SELECTED REVIEWS FOR CHAPTER TWO, I AM SO PROUD OF YOU

  • "....a f*cking masterpiece. I can't even begin to articulate my thoughts about the film but it just gave me shivers and I wasn't able to attend the party after the screening. Just had to be alone. It had this effect on a number of other people here too.... stunning, beautiful, tragic, absurd work."
    Chris Robinson, artistic director Ottawa International Animation Festival

  • "A stunning gut-punch of a short film.... Proud is the latest mortality play from Oscar-nominated director Don Hertzfeldt, and it lives up to its pedigree, boldly taking on concepts like family, pain and loss. An intermission might be necessary after this program so audiences can step outside and catch their breath. It's that effective."
    Orlando Weekly

  • "All of the animators featured in this year's festival are dedicated artists who are intimately involved with their craft, but Hertzfeldt is a true auteur whose stick figure characters are a reminder of the heart and artistry that can be achieved with pencil, paper and an appreciation for the basic tools and methods of the animator."
    Brett Rogers, San Jose Examiner

  • "An extraordinary meditation on life, childhood, aging, futility and the search for meaning. Fusing the work of artists like Guy Maddin, David Lynch and Crispin Glover, animator Don Hertzfeldt has created a masterwork. Watching this twenty-two minute life story of stick-figure, Bill, is to see someone in complete control of their medium. It's hysterically funny, whimsical, macabre, horrifying, sentimental, mawkish, chilling, insightful and sublime - all at the same moment.

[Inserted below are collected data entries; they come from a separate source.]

| compound | symmetry | method | shear elastic modulus [GPa] |
|---|---|---|---|
| Pd₈LaSr₃ | R3m | ML-r2SCAN | 34.1 |
| AlAuRe | P1 | ML-r2SCAN | 64 |
| Sc₃BaO₂N₂ | R3̄m | ML-r2SCAN | 107 |
| YCdScTe4 | Imma | ML-r²SCAN+rVV10 | 16.9 |
| Pt₉Ru₄InBa₆O₃₉ | Pmm2 | ML-r2SCAN | 50 |
| GaRh₅Y₅ | Cmcm | ML-r2SCAN | 32.4 |
| CrMo₂W₃ | Cmmm | ML-r2SCAN | 142 |
| PtPd₅VZr₄ | I4/m | ML-r2SCAN | 50 |
| HfNbV3Cu15Te10S10 | P1 | ML-r²SCAN+rVV10 | 20.9 |
| LiAl11Cu3HO19 | P21/c | ML-r2SCAN | 103 |
| Pd₃Ba₂O₈ | R3̄m | ML-r2SCAN | 33.4 |
| RuCu₂O₅ | Cmmm | ML-r2SCAN | 47.4 |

Make the time to see this picture - if you can't see it at the Fest then put it on your queue, your download in-box, your phone insta-list - whatever, whatever you use to view films - make a note and see it."
    Jett Loe, the Film Talk

  • "...dazzlingly mixes stick-figure animation with live-action footage, compresses one sad sack's whole life and family history into a handful of minutes. Events are narrated in non sequiturs as dryly funny as the drawings... the overall effect is as ecstatic as the bars of Wagner, which fill its final minute."
    FX Feeny, LA Weekly

  • "Hertzfeldt's work channels a lot of the aspirations and anxieties of us all... I Am So Proud Of You made me cry. It's not just slapstick humour. I'm sure a lot of it is about psychological abuse. He doesn't use digital technology; everything you see in a Don Hertzfeldt film has been scribbled down on a piece of paper and shot directly on to film. The rostrum camera he uses allegedly shot all the Peanuts films, and there is a kind of synchronicity with Peanuts and Don's work. It's American childhood. His work is a subversion of that American ideal."
    Ian Gardner, Edinburgh International Film Festival

  • "...continues the independent animator's expanding technique, which matches his minimalistic stick figure characters with gorgeous photographic imagery and filters that through the look and feel of silent film. He's a tragic comedian with lovable streak of dark absurdity - like all great animators in the history of the medium."